Braylin Bennett (center) went onto the track near the finish line to run the last few yards with her dad, Joseph Bennett (left) at the ESi Ironman 70.3. More than 3,000 competitors participated.   MICHAEL HOLAHAN/STAFF
Braylin Bennett (center) went onto the track near the finish line to run the last few yards with her dad, Joseph Bennett (left) at the ESi Ironman 70.3. More than 3,000 competitors participated.

“I feel like I know almost every turn, every curve,” said Kriat, who finished second Sunday, first in 2010 and fifth in 2009.

Kriat has competed in the ESi Ironman 70.3 Augusta all three years, but he’s only one example of how participants and fans keep coming back every year.

Brinsley Thigpen, the Augusta Sports Council’s chief executive officer, said what makes the race such a success is it is fan friendly, especially with this year’s closing of Broad Street from East Boundary to 13th Street for the benefit of both watchers and competitors.

“Our Ironmen and women can bring guests to Augusta and enjoy the city,” Thigpen said. “We heard great feedback from athletes, volunteers and staff. The athletes specifically commented on how nice everyone was and how great the venues are. That’s a testament to the community.”

Thigpen said there will be a debriefing “when the dust settles,” which is when more in-depth discussions will take place about how the event went this year.
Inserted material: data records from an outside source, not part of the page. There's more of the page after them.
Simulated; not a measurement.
{"formula": "Ba3CoC4", "space_group": "C2/m", "property": "relaxed structure and formation energy", "method": {"name": "r²SCAN", "program": "dft", "known_error": "On magnetic metals in our tests, it missed measured formation enthalpies by 0.08 eV per atom and volumes by 2% on average. Its competing phases and elements may have used any of our builds. Put on one zero, their energies agreed within 0.13 meV per atom in nine of ten, but about one magnetic run in fifty ended in another state."}, "notes": ["A learned potential took the relaxation's first steps, and DFT finished it. No distortion of lower symmetry was looked for, except any that an order of spins or orbitals brings, so the crystal may be unstable against one.", "The hull is built from a list of measured and predicted phases of these elements, in the same method. Most of those were relaxed by a learned potential and then loosely by DFT, which in a few left the potential's cell as it was.", "In our tests the cohesive energies of 22 transition metals missed by 0.4 eV per atom on average, and a compound carries its elements' errors in proportion.", "The states at the Fermi level are averaged over about 0.1 eV.", "A label such as Ba1 counts that element's sites, in the structure's order.", "Our list of phases has no other structure of this formula, so none was compared.", "r²SCAN puts the magnetic metals Cr, Fe and Co too low in energy beside many of their compounds, so one that has been made can seem unstable, most of all where that element is among its competing phases. In our tests, the formation energies of CoSb, Co₂P, Zr₂Co, HfCo₂, FeGe, FeSi and Cr₃Si lay about 0.1 to 0.2 eV per atom above measured ones, but those of Pt's alloys with Cr or Fe (CrPt₃, FePt, FePt₃ and Fe₃Pt) lay about as far below.", "r²SCAN can give a metal moments that are too large, or that the real one lacks, and can choose the wrong order."], "structure": {"cell": {"a": 16.881, "b": 4.058, "c": 5.015, "beta": 99.79}, "sites": [["Ba", "2a", 0, 0, 0], ["Ba", "4i", 0.1709, 0, 0.7129], ["Co", "2d", 0, 0.5, 0.5], ["C", "4i", 0.347, 0, 0.7716], ["C", "4i", 0.4092, 0, 0.6517]], "relaxed_in": "r²SCAN", "before_relaxation": {"source": "a calculated one from the Alexandria database", "space_group": "C2/m", "cell": {"a": 17.143, "b": 4.138, "c": 4.934, "beta": 99.62}, "sites": [["Ba", "2a", 0, 0, 0], ["Ba", "4i", 0.1716, 0, 0.7073], ["Co", "2d", 0, 0.5, 0.5], ["C", "4i", 0.346, 0, 0.7675], ["C", "4i", 0.409, 0, 0.6507]]}}, "values": {"formation_energy_eV_per_atom": -0.071, "energy_above_hull_meV_per_atom": 42, "cohesive_energy_eV_per_atom": 5.23, "band_gap_eV": 0.0, "states_at_fermi_level_per_eV_per_atom": 0.34, "unenhanced_sommerfeld_coefficient_mJ_per_K2_per_mol_of_atoms": 0.81, "density_g_per_cm3": 5.09, "volume_Å3_per_atom": 21.16, "magnetic_order": "antiferromagnetic", "kind_of_order_is_decided_in_this_method": true, "net_moment_μB_per_formula_unit": 0.0, "dimensions_of_bonding": 3, "is_polar": false, "nearest_neighbours_Å": {"C–C": 1.3, "Co–C": 1.82, "Ba–C": 2.91}, "neighbours": {"Ba1": "8 C (4 at 2.93 and 4 at 3.33 Å) and 4 Co at 3.23 Å", "Ba2": "7 C at 2.91 to 3.34 Å", "Co": "2 C at 1.82 Å (180° apart)", "C1": "1 C at 1.30 Å and 7 Ba at 2.94 to 3.34 Å", "C2": "1 C at 1.30 Å, 1 Co at 1.82 Å (C–C–Co 177°) and 4 Ba (2 at 2.91 and 2 at 2.93 Å)"}, "shortest_distances_of_other_pairs_Å": {"Ba–Ba": 3.44}, "lowest_mixture_of_other_formulas": [{"formula": "Ba2C3", "space_group": "C2/m", "share_of_atoms": 0.833, "formation_energy_eV_per_atom": -0.136, "structure_is_from": "our own calculations"}, {"formula": "Co", "share_of_atoms": 0.125}, {"formula": "Ba", "share_of_atoms": 0.042}], "energy_above_that_mixture_meV_per_atom": 42}, "notes_on_the_results": {"notes": ["Through its 8 C, Ba1 shares faces with 4 Ba, edges with 6 Ba, and corners with 8 Ba. Through its 7 C, Ba2 shares faces with 3 Ba, edges with 9 Ba, and corners with 8 Ba. That count leaves out Co.", "The formation energy is relative to bcc Ba, ferromagnetic fcc Co (lower in r²SCAN than its usual form) and graphite."]}, "run_times": {"relaxation_and_ground_state": ["The learned potential PET-OMat, first guess at the structure, which DFT may not use (8 atoms): 11 s on 4 vCPUs (AMD EPYC).", "r²SCAN single point, 2 runs (8 atoms): 13 s (280 k-points, light settings) and 23 s (64 k-points, spin-polarised) on 4 vCPUs (Intel Xeon).", "r²SCAN single point, 9 runs (spin-polarised): from 6 s (8 atoms, 280 k-points, light settings) to 33 s (8 atoms, 576 k-points) on 16 vCPUs, summing to 2.1 min.", "r²SCAN relaxation, 3 runs (spin-polarised): from 19 s (8 atoms, 243 k-points, 5 steps) to 26 s (16 atoms, 288 k-points, 5 steps) on 16 vCPUs, summing to 67 s.", "r²SCAN single point with band energies (16 atoms, 288 k-points, bands at 229 k-points, spin-polarised): 28 s on 16 vCPUs (AMD EPYC).", "Together these used 63 vCPU-minutes."]}}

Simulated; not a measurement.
{"formula": "MnCN2", "space_group": "R-3m", "property": "infrared spectrum", "method": {"name": "r²SCAN, from the harmonic vibrations at Γ and the Born charges, with those charges from Berry phases, and with the electronic permittivity in HSE06", "program": "dft", "known_error": "In our tests of r²SCAN on 200 measured infrared and Raman lines of 41 crystals, half of the frequencies were within 1.6% and nine in ten within 7%, soft ones worst, but no intensity was compared with a measurement; none of those tests was on a magnet."}, "notes": ["In our tests HSE06's electronic permittivity was 5% below the measured one in MnO, and 7 to 25% below PBEsol+U's in four oxides.", "By symmetry, the optical modes are A1g + Eg, seen in Raman spectra alone; and 2A2u + 2Eu, seen in infrared spectra alone.", "Only a few kinds of bond are examined in naming a mode's motion, so it may also stretch others.", "The lines are at their harmonic, transverse frequencies. Stability away from Γ wasn't calculated. Intensities are areas, averaged over directions and for a mole of the formula as it's written. A relative one has the largest as 100, and is null where symmetry forbids the line. Brackets give the direction of the field that is absorbed. Only the main shares of the kinetic energy are given.", "The remaining notes are on the crystal's structure and ground state.", "A real form can lie above another if it is made at high pressure or temperature. DFT can also misrank two forms, as r²SCAN puts rutile above anatase, and hcp Co above bcc.", "r²SCAN can choose the wrong magnetic order, or give one to a crystal that really has none."], "caution": "The crystal's structure or ground state is in some doubt; see the notes after the results.", "structure": {"cell": {"a": 3.325, "c": 14.279}, "sites": [["Mn", "3a", 0, 0, 0], ["C", "3b", 0, 0, 0.5], ["N", "6c", 0, 0, 0.4139]], "relaxed_in": "r²SCAN", "starting_structure": "a measured one from the Crystallography Open Database"}, "values": {"infrared_active_lines": 4, "strongest_line_cm-1": 2057, "its_intensity_km_per_mol": 4288, "total_intensity_km_per_mol": 5398, "highest_polar_longitudinal_frequency_cm-1": 2230, "lines": [{"frequency_cm-1": 209, "symmetry": "Eu (⊥ c)", "relative_intensity": 11, "raman_active": false, "kinetic_energy": "Mn 42%, N 36%, C 22%", "motion": "shifts CN₂ groups"}, {"frequency_cm-1": 215, "symmetry": "Eg", "relative_intensity": null, "raman_active": true, "kinetic_energy": "N 100%", "motion": "turns CN₂ groups"}, {"frequency_cm-1": 278, "symmetry": "A2u (∥ c)", "relative_intensity": 13, "raman_active": false, "kinetic_energy": "N 44%, Mn 42%", "motion": "shifts CN₂ groups"}, {"frequency_cm-1": 626, "symmetry": "Eu (⊥ c)", "relative_intensity": 2, "raman_active": false, "kinetic_energy": "C 65%, N 35%", "motion": "bends CN₂ groups"}, {"frequency_cm-1": 1296, "symmetry": "A1g", "relative_intensity": null, "raman_active": true, "kinetic_energy": "N 100%", "motion": "stretches C–N symmetrically"}, {"frequency_cm-1": 2057, "symmetry": "A2u (∥ c)", "relative_intensity": 100, "raman_active": false, "kinetic_energy": "C 73%, N 27%", "motion": "stretches C–N antisymmetrically"}]}, "ground_state": {"method": "r²SCAN", "program": "dft", "energy_above_hull_meV_per_atom": 6, "magnetic_order": "antiferromagnetic"}, "notes_on_the_results": {"notes": ["The Born charges, as means over directions and each element's atoms, are 2.65 for Mn, 1.63 for C and −2.14 for N. A line's dipole needn't follow from the mean Born charges, since their principal values run from −0.18 to 5.25 for C and from −4.17 to −1.12 for N.", "The remaining notes are on the crystal's structure and ground state.", "The crystal lies 6 meV per atom above another structure of this formula, one from our own calculations in space group P6_3/mmc.", "Without a U, the gap in r²SCAN of a compound with moments on an open d shell can be several times too narrow."]}, "run_times": {"this_property": ["r²SCAN finite-difference Γ-point phonons with their ground state (8 atoms, 169 k-points, spin-polarised): 68 s on 16 vCPUs (AMD EPYC).", "r²SCAN single point with Berry-phase polarisation (8 atoms, 9×9×9 k-mesh, spin-polarised): 45 s on 4 vCPUs (AMD EPYC).", "r²SCAN single point with Berry-phase polarisation, 4 runs (8 atoms, 9×9×9 k-mesh, spin-polarised): 36 to 75 s each on 16 vCPUs (AMD EPYC), summing to 3.7 min.", "HSE06 single point (8 atoms, 64 k-points, spin-polarised): 11 s on 16 vCPUs (AMD EPYC).", "HSE06 DFPT permittivity and Born charges with their ground state (8 atoms, 64 k-points, 256-point k-mesh for the field's response in a reduced basis, 1,152-point k-mesh for the sum of the electric susceptibility, 4×4×4 k-mesh for the exact exchange in that response, spin-polarised): 44 min on 32 vCPUs (Intel Xeon).", "Together these used 25 vCPU-hours."]}}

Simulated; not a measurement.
{"formula": "AgInZrS4", "space_group": "Imma", "property": "phonon spectrum", "method": {"name": "harmonic phonons by finite displacements in r²SCAN", "program": "The DFT code for the forces and phonopy 4.13 for the interpolation, with our own scripts for the force constants and sums", "known_error": "In our tests of r²SCAN on insulators without moments, the highest optical frequency at Γ, without any longitudinal shift, was typically 1.3% from the measured one (91 crystals) and the entropy at 298 K 1.2% (62), with nine in ten within about 6 and 4%, but one soft polar mode was 30% too low."}, "notes": ["The force constants are from frozen waves at 5 distinct wavevectors, on a superlattice that is at least 15 Å across.", "The LO–TO splitting is from Born charges and ε∞ found by perturbation theory with r²SCAN.", "The sums over the modes are given whether or not the crystal survives to each temperature, and leave out anharmonicity and thermal expansion.", "An instability between the calculated wavevectors could be missed, as could a weak one to a uniform strain.", "The Debye temperature is that of a Debye spectrum with the same mean frequency, and can lie far from the usual one, which rests on the sound waves.", "The dispersion's lines are in the reciprocal axes of the conventional cell, and run from Γ up to the wave that doubles the primitive cell. A point with * is interpolated, which is least sure for the lowest branches, and can make a real mode imaginary. At ζ = 0 the longitudinal modes have their shift for that direction.", "Wavevectors q are in the reciprocal axes of the conventional cell.", "The remaining notes are on the crystal's structure and ground state.", "r²SCAN puts Cu's and Ag's filled d levels too high, so such a compound's gap is typically 0.6 to 1.1 eV too narrow, and can close."], "values": {"has_imaginary_modes": false, "highest_frequency_cm-1": 356, "optical_frequencies_at_gamma_cm-1": [32, 44, 54, 56, 57, 60, 70, 73, 74, 75, 79, 125, 141, 142, 154, 169, 177, 178, 178, 186, 189, 205, 206, 219, 229, 231, 261, 261, 263, 268, 268, 296, 307, 308, 310, 316, 325, 347, 355], "frequencies_at_zone_boundary_cm-1": {"q = (0, 1/2, 1/2)": [26, 26, 46, 52, 52, 55, 58, 66, 67, 74, 75, 94, 103, 117, 123, 131, 136, 160, 161, 170, 174, 180, 192, 195, 201, 208, 229, 241, 245, 254, 266, 268, 274, 284, 300, 304, 308, 319, 320, 326, 346, 354], "q = (0, 0, 1)": [30, 44, 45, 48, 60, 61, 69, 71, 72, 75, 87, 90, 108, 113, 114, 117, 143, 151, 167, 169, 174, 176, 189, 205, 207, 221, 232, 238, 244, 256, 262, 276, 288, 292, 293, 301, 304, 315, 322, 329, 334, 347], "q = (1/2, 0, 1/2)": [36, 37, 38, 47, 51, 57, 63, 64, 71, 73, 76, 101, 114, 123, 124, 143, 145, 149, 166, 168, 171, 173, 177, 204, 221, 222, 235, 236, 253, 263, 263, 266, 275, 291, 299, 303, 304, 312, 324, 334, 346, 346], "q = (1/2, 1/2, 0)": [41, 41, 50, 50, 56, 56, 68, 68, 74, 74, 102, 102, 116, 116, 127, 127, 149, 149, 155, 155, 170, 170, 207, 207, 222, 222, 243, 243, 247, 247, 267, 267, 292, 292, 305, 305, 309, 309, 325, 325, 335, 335]}, "dispersion_cm-1": {"(ζ, 0, 0)": {"ζ = 0": [0, 0, 0, 32, 45, 54, 56, 60, 60, 70, 73, 74, 75, 79, 125, 142, 154, 155, 169, 177, 178, 186, 189, 196, 206, 219, 229, 231, 261, 261, 263, 268, 268, 296, 297, 307, 310, 316, 318, 325, 347, 355], "ζ = 1/2*": [32, 39, 44, 48, 50, 59, 63, 65, 69, 70, 93, 93, 108, 117, 122, 143, 151, 156, 158, 160, 171, 182, 182, 202, 221, 227, 228, 238, 251, 261, 263, 264, 284, 295, 296, 302, 308, 316, 322, 328, 342, 347], "ζ = 1": [30, 44, 45, 48, 60, 61, 69, 71, 72, 75, 87, 90, 108, 113, 114, 117, 143, 151, 167, 169, 174, 176, 189, 205, 207, 221, 232, 238, 244, 256, 262, 276, 288, 292, 293, 301, 304, 315, 322, 329, 334, 347]}, "(0, ζ, 0)": {"ζ = 0": [0, 0, 0, 36, 44, 54, 56, 57, 60, 70, 73, 74, 75, 79, 137, 141, 142, 154, 170, 177, 178, 178, 186, 189, 205, 206, 219, 231, 256, 261, 261, 263, 268, 268, 296, 308, 310, 316, 325, 341, 347, 355], "ζ = 1/2*": [24, 45, 48, 48, 52, 61, 62, 63, 64, 74, 82, 85, 100, 102, 130, 134, 137, 160, 162, 170, 179, 181, 186, 193, 201, 214, 228, 241, 250, 254, 260, 268, 273, 285, 298, 304, 313, 314, 321, 332, 342, 351], "ζ = 1": [30, 44, 45, 48, 60, 61, 69, 71, 72, 75, 87, 90, 108, 113, 114, 117, 143, 151, 167, 169, 174, 176, 189, 205, 207, 221, 232, 238, 244, 256, 262, 276, 288, 292, 293, 301, 304, 315, 322, 329, 334, 347]}, "(0, 0, ζ)": {"ζ = 0": [0, 0, 0, 32, 44, 54, 56, 57, 61, 70, 74, 75, 75, 79, 125, 141, 154, 167, 169, 177, 178, 186, 189, 204, 205, 219, 221, 229, 231, 261, 261, 268, 268, 291, 296, 307, 308, 310, 325, 334, 349, 355], "ζ = 1/2*": [30, 32, 42, 44, 57, 59, 59, 62, 64, 71, 76, 79, 87, 91, 121, 137, 159, 161, 162, 172, 172, 181, 195, 197, 213, 214, 229, 232, 235, 260, 266, 271, 277, 291, 293, 307, 308, 313, 321, 330, 343, 353], "ζ = 1": [30, 44, 45, 48, 60, 61, 69, 71, 72, 75, 87, 90, 108, 113, 114, 117, 143, 151, 167, 169, 174, 176, 189, 205, 207, 221, 232, 238, 244, 256, 262, 276, 288, 292, 293, 301, 304, 315, 322, 329, 334, 347]}}, "density_of_states": {"bin_width_cm-1": 20, "percent_of_modes": [0, 3, 11, 10, 4, 5, 4, 6, 8, 4, 4, 6, 5, 7, 5, 8, 6, 4]}, "mean_frequency_cm-1": 182, "mean_frequency_by_element_cm-1": {"Ag": 79, "In": 106, "Zr": 135, "S": 238}, "debye_temperature_of_the_mean_frequency_K": 349, "widest_gap_cm-1": 0, "zero_point_energy_meV_per_atom": 33.8, "vibrational_free_energy_meV_per_atom": {"50 K": 33, "100 K": 28, "200 K": 8, "298 K": -22, "600 K": -158, "1000 K": -398}, "vibrational_entropy_J_per_K_mol_atoms": {"50 K": 5.1, "100 K": 12.7, "200 K": 25.4, "298 K": 34.2, "600 K": 50.9, "1000 K": 63.5}, "isochoric_heat_capacity_J_per_K_mol_atoms": {"50 K": 7.7, "100 K": 14.7, "200 K": 21.1, "298 K": 23.0, "600 K": 24.4, "1000 K": 24.8}, "isochoric_specific_heat_at_298_K_J_per_g_K": 0.365, "mean_on_site_force_constant_N_per_m": {"Ag": 52, "In": 111, "Zr": 136, "S": 118}, "rms_displacement_along_one_axis_at_298_K_Å": {"Ag": 0.137, "In": 0.126, "Zr": 0.124, "S": 0.106}, "rms_displacement_along_one_axis_at_0_K_Å": {"Ag": 0.049, "In": 0.045, "Zr": 0.046, "S": 0.053}, "rms_displacement_by_axis_at_298_K_Å": {"Ag": {"a": 0.14, "b": 0.138, "c": 0.132}, "In": {"a": 0.118, "b": 0.102, "c": 0.152}, "Zr": {"a": 0.11, "b": 0.133, "c": 0.127}, "S": {"a": 0.104, "b": 0.103, "c": 0.109}}}, "structure": {"cell": {"a": 7.541, "b": 7.606, "c": 11.089}, "sites": [["Ag", "4e", 0, 0.25, 0.621], ["In", "4a", 0, 0, 0], ["Zr", "4c", 0.25, 0.25, 0.25], ["S", "8h", 0, 0.0195, 0.2469], ["S", "8i", 0.2334, 0.25, 0.0151]], "relaxed_in": "r²SCAN", "starting_structure": "a calculated one from the Alexandria database"}, "ground_state": {"method": "r²SCAN", "program": "dft", "energy_above_hull_meV_per_atom": 17, "magnetic_order": "none"}, "notes_on_the_results": {"notes": ["The optical frequencies at Γ are without the shift of the longitudinal modes, which takes none above the highest.", "The zone's boundary is listed only where a wave doubles the cell. The softest mode there has 42% of its kinetic energy on Zr, 29% on Ag and 23% on S, and moves the atoms mostly along a. Zr moves furthest.", "The spectrum has no gap wider than 6 cm⁻¹."]}, "run_times": {"this_property": ["r²SCAN single point (14 atoms, 6×6×6 k-mesh): 66 s on 4 vCPUs (Intel Xeon).", "r²SCAN single point, 65 runs: from 31 s (14 atoms, 6×6×6 k-mesh) to 2.2 min (28 atoms, 108 k-points) on 16 vCPUs (Intel Xeon), summing to 89 min.", "r²SCAN DFPT permittivity and Born charges with their ground state (14 atoms, 72 k-points, 6×6×6 k-mesh for the density and further k-points of its own for the field's response): 3.1 min on 16 vCPUs (Intel Xeon).", "phonopy, phonon spectrum and thermal properties from given force constants (14 atoms): 21 s on 4 vCPUs (Intel Xeon).", "phonopy, phonon density of states from given force constants (14 atoms): 8 s on 4 vCPUs (Intel Xeon).", "phonopy, phonon dispersion from given force constants (14 atoms): 2 s on 4 vCPUs (Intel Xeon).", "Together these used 25 vCPU-hours."]}}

Also, though the final decision to possibly expand the number of allowed participants isn’t up to the council, Thigpen said the first goal is to focus on safety and to not expand the event just to say it’s bigger.

The sports council and World Triathlon Corp. announced in August that the event would be held in Augusta through 2014.

Though many have set their sights on returning for next year’s ESi Ironman 70.3 Augusta, there is a busy slate of races until next year.

Kriat is looking at competing at the Rohto Ironman 70.3 Miami on Oct. 30, though the big one is the 2012 Ironman 70.3 World Championship, which will be held next September in Las Vegas. Sunday’s ESi Ironman 70.3 Augusta, separated by almost a year from the 2012 Ironman 70.3 World Championship, was one of the qualifying races.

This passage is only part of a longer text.